Requirements
Functional Requirements:
- Create a short URL for a given long URL.
- Return the long URL associated with a given short URL.
- Have a expiration date TTL
Non-Functional Requirements:
- The user can specify Expiration time, be default 10 years.
- Auto deletion of expired records.
- the read latency should be very less, and write latency can be little higher.
- duplicate records of same url should not be created.
- The system should be highly available and horizontal scaling should be possible.
API Design
Define the APIs expected from the system. This is your chance to analyze and define the read and write paths so that you can come up with the high-level design...
- POST request -> returns 201 created status in case of success, returns 409 conflict that record already exists.
- Get request -> for shortened URL, the full URL should be returned which it represents.
it returns 302 redirect request
- Delete request -> 200 for successful deletion and 404 for not found.
High-Level Design
Describe the overall system architecture. Identify the main components needed to solve the problem end-to-end. Use the diagramming tool to create a block diagram.
Detailed Component Design
Deep dive into 2-3 key components.
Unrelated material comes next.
First-principles data

According to harmonic transition-state theory on RPBE//rev-vdW-DF2, the reaction CH3OH* → CH3* + OH* on Ru(0001) precovered with 1.3 (EtCp) per nm² (1.59 nm² cell) (remark: only an estimate, as no saddle converged) has a decadic logarithm of the forward rate coefficient in s⁻¹ at 200 °C of -3.7, a decadic logarithm of the forward rate coefficient in s⁻¹ at 300 °C of -0.8, a decadic logarithm of the forward rate coefficient in s⁻¹ at 400 °C of 1.2, a log10(k_rev/s⁻¹) at 300 °C, per site at unit coverages of -4.7 and a log10 γ (reaction probability per gas-phase collision with the surface, no blocking by the layer, 300 °C) of -17.0. According to harmonic transition-state theory on rev-vdW-DF2, the reaction C6H6* → CHCHCHCHCHCH* on Mo(110) (remark: this method missed its lab check on barriers) has a decadic logarithm of the forward rate coefficient in s⁻¹ at 200 °C of 2.4, a decadic logarithm of the forward rate coefficient in s⁻¹ at 300 °C of 4.2, a decadic logarithm of the forward rate coefficient in s⁻¹ at 400 °C of 5.5, a log10(k_rev/s⁻¹) at 300 °C of 1.7 and a log10 of the reaction probability per gas-surface collision at 300 °C of 0.0. At the harmonic transition-state theory on rev-vdW-DF2 level, the reaction RhO(hfac)* → Rh(hfac)* + O* on Rh(111) (hfac: hexafluoroacetylacetonate) (remark: this method missed its lab check on barriers) shows a decadic logarithm of the forward rate coefficient in s⁻¹ at 200 °C of 7.7, a decadic logarithm of the forward rate coefficient in s⁻¹ at 300 °C of 8.7, a decadic logarithm of the forward rate coefficient in s⁻¹ at 400 °C of 9.3 and a log10(k_rev/s⁻¹) at 300 °C, per site at unit coverages of 9.7. At the harmonic transition-state theory on r2SCAN+rVV10//rev-vdW-DF2 level, the reaction SiH3N(CH3)2* → SiH2N(CH3)2* + H* on Si-terminated ZrSi2(021) (axes c < a < b) (remark: the same calculation in rev-vdW-DF2 missed its lab check on barriers; DFT didn't follow the whole path) shows a decadic logarithm of the forward rate coefficient in s⁻¹ at 200 °C of 9.9, a decadic logarithm of the forward rate coefficient in s⁻¹ at 300 °C of 10.5, a decadic logarithm of the forward rate coefficient in s⁻¹ at 400 °C of 11.0, a log10(k_rev/s⁻¹) at 300 °C, per site at unit coverages of 0.8 and a log10 of the reaction probability per gas-surface collision at 300 °C of 0.0. According to harmonic transition-state theory on optB88-vdW//rev-vdW-DF2, the reaction Ir(cyclo[C(CH2)CHCHCHCH])* → Ir* + cyclo[C(CH2)CHCHCHCH]* on Ir(111) (remark: the same calculation in rev-vdW-DF2 missed its lab check on barriers) has a decadic logarithm of the forward rate coefficient in s⁻¹ at 200 °C of 0.5, a decadic logarithm of the forward rate coefficient in s⁻¹ at 300 °C of 2.4, a decadic logarithm of the forward rate coefficient in s⁻¹ at 400 °C of 3.8 and a log10(k_rev/s⁻¹) at 300 °C, per site at unit coverages of 4.4. According to harmonic transition-state theory on rev-vdW-DF2, CH2NH(a) → CH2N(a) + H(a) on the Si-terminated (112) face of the tetragonal polymorph of WSi2 (remark: this method missed its lab check on barriers) has a decadic logarithm of the forward rate coefficient in s⁻¹ at 200 °C of 1.6, a decadic logarithm of the forward rate coefficient in s⁻¹ at 300 °C of 3.5, a decadic logarithm of the forward rate coefficient in s⁻¹ at 400 °C of 4.9, a log10(k_rev/s⁻¹) at 300 °C, per site at unit coverages of 0.4 and a log10 of the reaction probability per gas-surface collision at 300 °C of 0.0. According to harmonic transition-state theory on rev-vdW-DF2, the reaction Al(CH3)BrCl* → AlBrCl* + CH3* on Al-terminated γ-TiAl(110) (remark: this method missed its lab check on barriers) has a decadic logarithm of the forward rate coefficient in s⁻¹ at 200 °C of 8.6, a decadic logarithm of the forward rate coefficient in s⁻¹ at 300 °C of 9.2, a decadic logarithm of the forward rate coefficient in s⁻¹ at 400 °C of 9.6, a log10(k_rev/s⁻¹) at 300 °C, per site at unit coverages of 11.0 and a log10 of the reaction probability per gas-surface collision at 300 °C of 0.0. At the harmonic transition-state theory on optB88-vdW//rev-vdW-DF2 level, cyclo[CH2CH2CH2CH2CH2CH]* → cyclo[CH2CH2CH2CH2CHCH]* + H* on CsCl-type RuSi(110) with mixed Ru/Si termination (remark: the same calculation in rev-vdW-DF2 missed its lab check on barriers) shows a decadic logarithm of the forward rate coefficient in s⁻¹ at 200 °C of 3.2, a decadic logarithm of the forward rate coefficient in s⁻¹ at 300 °C of 5.1, a decadic logarithm of the forward rate coefficient in s⁻¹ at 400 °C of 6.4 and a log10(k_rev/s⁻¹) at 300 °C, per site at unit coverages of 5.2.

Explain how they work, how they scale, discuss tradeoffs, capacity, and any relevant algorithms or data structures.
- It is a read extensive structure, normally 100:1 for read vs write.
- Consistency vs Availability : The system should be highly available, as per assumption that once the shortened URL is created, it won't be immediately shared to use.
- The expiration date is set as 10 years by default, so we need to store the shortened URLs for at-least 10 years.
- With 1 million QPS, the write requests would be 1000 per second, so for 10 years , around 3 trillions records.
- the characters which can be used for the shortened URL would be [0-9][A-Z][a-z], totalling 62 characters, so the shortened URL should be characters as 62^7 so will be 3.15 trillion records supported.
- The client give GET request, there is caching at DNS level and Redis level, if there is caching miss, then only hits DB.